The same way they do it today, you deposit bitcoins into their bank instead of having them in your wallet. You have bitcoins sent to your bank account instead of your personal wallet (it would eventually happen anyway), the bank becomes responsible if they get hacked or lose the money (just like it is today), so it would be served to the masses as a solution for having bitcoins stolen from personal computers. The masses will most likely do this.
If a thief steals $250,000 in cash from you, you're hosed.
If a bank gets robbed and a thief steals your $250,000, just 5 minutes after you deposited it at the bank, the bank is hosed.
As more and more people make deposits, they'll have a base reserve that they can use to make loans against. When they make a loan they don't just send you the full amount to your bitcoin wallet, but keep it in their deposit accounts so that you only use what you actually need at a particular time.
Just like in the real world when people borrow $50,000, they don't withdraw it all as cash and go walking down the street with it in a big money bag. That would be foolish.
The reserves would have to be much higher than today because, a bailout is not possible of 10:1 lending, but they can still engage in the practice nonetheless and if they are careful of who they extend credit to and charge the correct interest rates, it'll work just fine and be profitable.
OK, now that we've dealt with BTC FRB, that means these evil bankers will need to loan out authentic BTC, which means it will be in circulation, which means they aren't being hoarded.
This is only during a period when they make credit cheap, once they make credit expensive and stop renewing loans, the money exits circulation and the price level will eventually adjust downward.
For example, lets say during a economic boom, they fully extend their 10.5 million coins into the economy, the price level doubles as a result, someone buys a house and now has a mortgage at the new price level.

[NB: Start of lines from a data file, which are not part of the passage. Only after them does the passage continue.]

Computed values

orthorhombic Cr-Ni-Ga compound CrNi2Ga2 in Cmmm
functional: DFT-r2SCAN
remark: the magnetic order is undecided
maximum local magnetic moment: 2.85 Bohr magnetons
μ_0M: 0.06 T
absolute spin polarisation at the Fermi level: 1 %

tetragonal yttrium copper aluminum phosphide (YCuAlP) in P4/nmm
functional: r2SCAN+rVV10
mean atomic volume: 19.0 Å³/atom

trigonal nickel carbide (Ni3C2) in P-3m1
functional: DFT-r2SCAN
formation energy per atom: 0.56 eV/atom

orthorhombic Mn2Ca2N3H in Cmcm
functional: DFT-r2SCAN
mean atomic volume: 12.1 Å³/atom

Au2TaF3 in P21/m, no spin
functional: DFT-r2SCAN
mass per unit volume: 10.25 g/cm^3
cohesive energy: 4.95 eV/atom
electronic density of states at the Fermi level N(E_F): 0.133 per eV per atom

triclinic CdOI2 in P-1, no spin
functional: r2SCAN+rVV10
computed direct band gap: 2.23 eV

AgMo6Te6 in C2/m
functional: r2SCAN+rVV10
net spin moment: 0.00 μ_B/atom

trigonal vanadium ditelluride in P-3m1
functional: r2SCAN+D4
formation energy per atom: -0.45 eV/atom

rhombohedral AgMgAc2SbAs2 in R3m
functional: r2SCAN+rVV10
bulk modulus: 62 GPa

cubic yttrium niobium carbide (YNb3C3) in Pm-3m
functional: DFT-r2SCAN
mass per unit volume: 6.93 g/cm^3
formation energy with respect to competing phases: 400 meV per atom
cohesive energy: 6.85 eV/atom
electronic density of states at the Fermi level N(E_F): 0.70 per eV per atom

α-aluminum arsenate
functional: diffusion Monte Carlo on cohesion (with LDA's fixed nodes)
DMC atomization energy per atom: 5.21 eV/atom

monoclinic copper manganese oxide (Cu5MnO4) in C2/m
functional: r2SCAN+U
maximum local magnetic moment: 3.36 Bohr magnetons
μ_0M: 0.00 T
E(lowest non-FM order) − E(FM): -30 meV per magnetic atom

After a few years they as the loans are paid off they don't make new loans, the money supply starts to shrink as a result of the coins exiting circulation and over the period. The price level slowly starts to drop and it will eventually be a lower price level than it was previously (because the 10.5 million coins + whatever they collected interest - defaults), say their total profits was 1 million bitcoins, so they now have 11.5 million bitcoins, bringing the remaining bitcoins to 9.5 million available.
The actual price level then reflects the same as if there are 9.5 million bitcoins, but there will still be a significant amount of loans that reflect the price level at 21 million bitcoins.
Loans remain for the original amounts even though the price level drops, this basically increases the principle of those loans, on top of any interest charged.
Staking your argument on the prediction that "somehow" governments will get control of BTC due to historical precedent is a logical fallacy. Go back a few hundred years and one could have argued that chattel slavery would always exist because it always had in the past. Go back even further and one could have argued that separation of labor would never work because it never had in the past. Things are the way they are until the paradigm shifts. Bitcoin, or something similar, could very well be one of those shifts.
Currency is a whole different ballgame, mankind has been enslaved by monetary systems since the beginning of civiliation. The government doesn't need to get control of bitcoin, just the private banksters.
The government isn't in control of the US Dollar right now anyway, the privately owned Federal Reserve is.